Steady-state and dynamic analysis of high-order resonant converters for high-frequency applications

Abstract

Practical steady-state and dynamic design and analysis for high-order dc/dc resonant converters is presented. The analysis is mainly based on two types of the resonant converters, parallel-type and Class-D (a series-type), which are suitable for high-frequency applications. In the analysis of parallel resonant converters, the key step in the derivation of steady-state analytic equations for LLC-type parallel (LLC-PRC) and LLCC-type series-parallel resonant converter (LLCC-SPRC) is to reduce the order of their state-space models. In particular, the analytic equations for LLCC-SPRC can also be used to design and analyze the LC-PRC, LLC-PRC, and LCC-type series-parallel resonant converters. A simple design procedure along with design examples is given based on the derived analytic equations. Experimental LLC-PRC and LLCC-SPRC are implemented to verify the design results.
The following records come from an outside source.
Relaxed structures from a DFT study of interstitial H near the interface of amorphous ZrO2 on amorphous SiO2

They can include metastable forms and reference structures, such as a clean host or a free molecule. Learned potentials proposed many of the starting structures, and made any amorphous part.

A periodic cell (HO150Si35Zr40, charge +1), relaxed in HSE06:
226
Lattice="11 0 0 0 11 0 0 0 24.5741" pbc="T T T"
O 7.044 3.702 0.098
Zr 8.04 7.387 0.124
Si 8.012 2.394 0.211
Zr 3.297 10.776 0.276
O 0.769 8.718 0.518
O 1.206 3.302 0.583
Zr 4.333 7.596 0.935
O 7.062 1.272 0.96
O 9.314 2.833 1.11
Zr 10.618 4.67 1.178
O 6.238 8.033 1.238
O 1.6 0.284 1.33
Zr 10.797 10.35 1.316
O 9.026 8.746 1.417
O 8.723 5.876 1.509
Zr 7.272 10.113 1.506
O 3.976 0.895 1.925
O 3.411 9.279 1.943
O 9.062 0.156 2.034
Zr 2.237 2.142 2.111
O 0.643 5.91 2.344
O 3.441 6.7 2.526
O 4.183 3.376 2.556
Zr 5.67 1.968 2.76
O 0.21 1.581 3.02
O 7.389 3.032 3.021
O 0.205 9.121 2.998
O 5.847 10.817 2.974
Zr 9.271 1.921 3.146
Zr 7.883 5.002 3.179
O 9.817 4.172 3.262
Zr 1.664 7.668 3.287
O 7.54 9.143 3.329
Zr 9.343 8.292 3.442
O 1.642 3.57 3.47
Zr 3.719 10.479 3.556
Zr 3.952 5.055 3.722
O 5.951 5.489 3.671
O 2.56 1.047 3.986
O 8.2 0.611 4.418
Zr 0.376 5.036 4.391
O 8.323 6.656 4.354
O 10.918 7.139 4.487
O 2.735 8.79 4.559
O 5.361 1.715 4.7
O 2.197 6.016 4.68
Zr 6.702 10.11 4.894
Zr 1.13 2.036 5.039
O 9.983 2.375 5.26
O 4.705 10.172 5.262
O 3.876 3.896 5.415
O 9.251 9.084 5.361
O 7.601 4.415 5.51
O 6.173 8.188 5.531
O 0.279 0.201 5.695
Zr 6.551 6.23 5.692
O 4.497 6.298 5.668
O 1.254 3.909 5.898
Zr 9.209 0.406 6.143
O 10.162 5.326 6.095
Zr 4.146 8.37 6.211
Zr 9.819 7.33 6.305
Zr 4.461 2.209 6.426
Zr 9.032 3.668 6.639
O 2.427 1.639 6.7
Zr 2.76 5.171 6.679
O 7.313 10.677 6.763
O 8.042 6.74 7.144
O 0.457 8.08 7.227
Zr 0.881 10.123 7.215
O 8.386 1.86 7.26
O 2.812 9.693 7.397
O 4.88 0.552 7.627
O 3.168 7.017 7.575
O 5.918 2.861 7.734
O 9.874 10.366 7.826
O 3.429 3.682 8.042
O 5.085 8.727 7.996
O 1.245 5.522 8.123
O 0.053 3.029 8.173
Zr 6.78 0.953 8.315
O 5.802 5.75 8.275
Zr 1.833 2.251 8.595
O 8.828 4.243 8.602
O 1.012 0.393 8.768
Zr 1.65 7.417 8.896
Zr 4.006 10.312 9.011
Zr 7.79 6.027 9.066
Zr 5.117 4.006 9.372
Zr 10.846 4.641 9.373
O 9.791 6.506 9.389
Zr 4.887 7.353 9.451
O 8.422 1.089 9.75
O 3.372 1.286 9.655
O 6.065 10.421 9.681
O 3.176 8.503 9.764
O 0.396 8.921 9.758
Zr 10.162 10.754 9.814
O 6.926 7.609 9.923
O 3.787 5.775 10.085
O 5.969 2.184 10.232
O 6.908 4.587 10.311
O 1.421 3.552 10.434
O 1.069 6.259 10.611
Zr 8.033 2.888 10.668
O 9.052 9.31 10.835
O 9.864 3.708 11.032
Zr 10.4 7.654 11.064
Zr 7.034 9.357 11.094
O 10.873 0.948 11.167
O 4.015 3.623 11.181
Zr 4.217 1.633 11.426
O 5.113 8.327 11.455
O 3.918 10.584 11.481
Zr 2.599 5.069 11.605
Zr 0.298 2.614 12.046
O 8.925 6.643 12.044
O 7.073 10.966 12.261
Si 4.187 9.283 12.397
O 2.44 1.886 12.498
O 7.96 2.408 12.578
O 0.377 7.79 12.738
Si 7.111 1.216 13.236
O 1.009 4.344 13.172
O 3.514 5.851 13.192
O 7.262 8.23 13.155
O 2.93 8.657 13.195

O -1.189 -17.631 -9.129
O -1.124 -13.373 -9.078
O -1.206 -10.684 -9.088
O 6.597 -12.153 -8.737
O -3.493 -12.094 -8.697
Cr 8.249 -12.093 -8.489
Cr -1.843 -12.045 -8.39
Ag -1.343 -15.522 -8.34
Ag 5.011 -13.958 -8.305
Ag -5.021 -13.949 -8.307
Ag -1.303 -8.538 -8.308
Ag -8.69 -12.326 -8.167
Ag 1.336 -12.338 -8.161
Ag 4.984 -10.557 -8.156
Ag -5.126 -10.544 -8.206
Cr 1.809 -15.795 -8.129
Cr 1.877 -8.904 -8.114
O 3.457 -15.754 -7.815
O 3.513 -8.818 -7.732
O 1.088 -7.552 -7.544
O 1.169 -17.148 -7.415
O 1.097 -14.461 -7.445
O 1.218 -10.234 -7.377
O -6.547 -12.276 -6.987
O 3.53 -12.284 -6.992
O 8.612 -12.157 -6.874
O -1.52 -12.042 -6.771
O -3.869 -14.222 -6.373
O -3.871 -7.252 -6.362
O 6.218 -9.974 -6.3
O -3.9 -9.941 -6.31
O -1.519 -15.521 -5.964
O -1.561 -8.605 -5.955
Ag -3.695 -12.098 -5.629
Ag 6.473 -12.109 -5.589
Cr -3.21 -8.592 -5.644
Cr 6.865 -8.594 -5.649
Ag -0.007 -13.862 -5.468
Ag -0.001 -10.413 -5.505
Ag 10.023 -10.42 -5.511
Ag 0.001 -6.965 -5.547
Cr -6.868 -12.232 -5.364
Cr 3.208 -12.236 -5.37
Ag -6.48 -8.718 -5.421
Ag 3.69 -8.728 -5.389
O 1.559 -12.223 -5.061
O 1.515 -5.308 -5.055
O 3.87 -13.575 -4.651
O -6.225 -10.852 -4.71
O 3.897 -10.887 -4.703
O 3.865 -6.605 -4.64
O 1.52 -8.788 -4.244
O -8.621 -8.666 -4.137
O -3.531 -8.544 -4.022
O 6.549 -8.548 -4.025
O -1.223 -10.589 -3.634
O -1.097 -6.362 -3.566
O -1.174 -3.675 -3.599
O -1.086 -13.271 -3.469
O -3.514 -12.012 -3.286
O -3.461 -5.074 -3.197
Cr -1.881 -11.922 -2.9
Ag -4.986 -10.271 -2.861
Ag -1.338 -8.484 -2.851
Cr -1.812 -5.029 -2.884
Ag 5.126 -10.282 -2.812
Ag 8.688 -8.497 -2.843
Ag 1.307 -12.299 -2.71
Ag -5.012 -6.871 -2.707
Ag 5.02 -6.881 -2.709
Ag 1.342 -5.312 -2.678
Cr 1.841 -8.786 -2.624
Cr -8.253 -8.736 -2.524
O -6.601 -8.673 -2.278
O 3.491 -8.735 -2.316
O 1.206 -10.149 -1.929
O 1.119 -7.46 -1.937
O 1.192 -3.203 -1.888
O -8.994 -7.452 -1.732
O 3.399 -12.41 -1.498
O 3.455 -5.405 -1.491
O -1.658 -11.798 -1.276
O -1.487 -5.001 -1.267
O 6.213 -9.796 -0.786
O -4.016 -9.748 -0.825
O -3.794 -7.073 -0.792
O 6.261 -7.107 -0.833
O -1.561 -8.583 -0.499
O -1.442 -1.514 -0.45
Cr -3.195 -8.473 -0.138
Cr 6.925 -8.446 -0.121
Ag -3.654 -4.959 -0.051
Ag 6.309 -4.95 -0.079
Ag -0.01 -10.434 -0.037

Pd in place of one Ag atom (Ag31Cr16O64Pd, charge +2, atomic moments summing to 0.9 μB), loosely relaxed in r2SCAN:
112
Lattice="10.0317 -6.943 0 -10.0317 -6.943 0 0 -6.943 -11.0135" pbc="T T T"
O 6.322 -16.317 -10.959
Ag -6.353 -15.948 -10.961
Ag 0.029 -10.363 -10.967
Ag 3.697 -15.931 -10.919
Cr 3.195 -12.423 -10.921
Cr 7.174 -14.936 -10.836
O 1.596 -19.272 -10.732
O 1.564 -12.278 -10.57
O -5.981 -11.126 -10.401
O -6.195 -13.796 -10.277
O 4.011 -11.133 -10.268
O 3.778 -13.823 -10.237
O 1.484 -16.053 -9.842
O 1.668 -9.049 -9.754
O -1.178 -18.591 -9.456
O -3.31 -15.331 -9.506
O 9.542 -12.97 -9.389
O 7.284 -14.425 -9.184
O -1.085 -13.156 -9.191
O -1.391 -10.499 -9.191
O 6.292 -12.074 -8.757
O -3.544 -12.066 -8.686
Cr 7.826 -12.756 -8.478
Cr -1.89 -11.907 -8.457
Ag -5.003 -13.955 -8.308
Ag -8.376 -12.45 -8.269
Cr 1.636 -15.988 -8.199
Ag -1.473 -15.258 -8.211
Ag 4.734 -14.006 -8.227
Ag 1.257 -12.469 -8.217
Ag -5.201 -10.546 -8.181
Ag 4.95 -10.447 -8.165
Cr 1.887 -8.959 -8.125
Ag -1.051 -8.642 -8.016
O 3.258 -15.905 -7.753
O 3.516 -8.806 -7.731
O 0.83 -14.65 -7.622
O 0.942 -17.338 -7.528
O 1.051 -7.633 -7.531
O 1.254 -10.317 -7.422
O -6.501 -12.363 -6.954
O 3.346 -12.411 -7.036
O -1.517 -11.912 -6.851
O -1.811 -5.68 -6.929
O -3.823 -14.235 -6.353
O -4.052 -7.301 -6.362
O -3.959 -9.97 -6.256
O 6.199 -9.967 -6.219
O -1.503 -15.559 -5.889
O -1.673 -8.543 -5.82
Ag -3.663 -12.121 -5.638
Ag 6.225 -12.132 -5.561
Cr -3.337 -8.589 -5.595
Cr 6.874 -8.599 -5.58
Ag -0.016 -13.899 -5.475
Ag 0 -10.392 -5.535
Ag 0.034 -3.518 -5.505
Cr 3.094 -12.328 -5.406
Ag -6.536 -8.832 -5.409
Ag 3.76 -8.813 -5.371
Ag 0.028 -7.06 -5.396
Cr -6.872 -12.321 -5.329
O 1.448 -12.239 -5.073
O 1.5 -5.377 -5.06
O 3.874 -11.006 -4.792
O 3.709 -13.674 -4.669
O -6.241 -10.943 -4.665
O 3.838 -6.686 -4.588
O 1.591 -8.838 -4.267
O -8.652 -8.724 -4.128
O -3.677 -8.515 -3.977
O 6.541 -8.509 -3.955
O -1.278 -10.527 -3.697
O -1.194 -3.593 -3.652
O -1.047 -13.198 -3.404
O -1.07 -6.261 -3.409
O -3.517 -12.04 -3.298
O -3.489 -4.996 -3.207
Cr -1.891 -11.851 -2.914
Ag -1.321 -8.436 -2.936
Cr -1.839 -4.899 -2.863
Ag 1.33 -12.328 -2.76
Ag -5.018 -10.386 -2.783
Ag 8.673 -8.435 -2.825
Ag -4.952 -6.946 -2.767
Ag 5.056 -10.385 -2.744
Ag 5.114 -6.95 -2.652
Ag 1.35 -5.381 -2.671
Cr 1.916 -8.855 -2.646
Cr -8.251 -8.793 -2.533
O 3.578 -8.801 -2.304
O -6.604 -8.745 -2.319
O 1.291 -10.226 -1.98
O 1.158 -7.556 -1.955
O 1.209 -3.249 -1.877
O -8.948 -7.445 -1.762
O -6.489 -5.564 -1.638
O 3.471 -5.488 -1.535
O -1.709 -11.629 -1.294
O -1.565 -4.729 -1.245
O -4.101 -9.483 -0.822
O -3.678 -6.846 -0.74
O 6.408 -6.842 -0.68
O -1.55 -8.517 -0.585
O -1.269 -1.233 -0.425
Pd 0.177 -13.717 -0.108
Ag -0.054 -10.352 -0.102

In the analysis of the zero-voltage switch (ZVS) Class-D converter, both steady-state and dynamic analysis methods are presented. The analysis is based on the Class-D converter with a variable capacitance switch (VCS) for voltage regulation at constant frequency. A generalized DC model for steady-state and dynamic analysis of the converter is given. A simplified small-signal model is found from perturbing the DC model and can be used to predict the low-frequency dynamic control- and line-to-output transfer functions. To predict the high-frequency dynamics, two models are derived based on the amplitude and phase modulations from communication theory. Besides the steady-state and small-signal modeling, a strategy to achieve a stable loop gain for closed-loop operation is addressed. A compensation controller for closed-loop operation of the VCS is developed. All the calculated and design results of the dynamic responses are verified based on the experimental measurements from the prototype converter.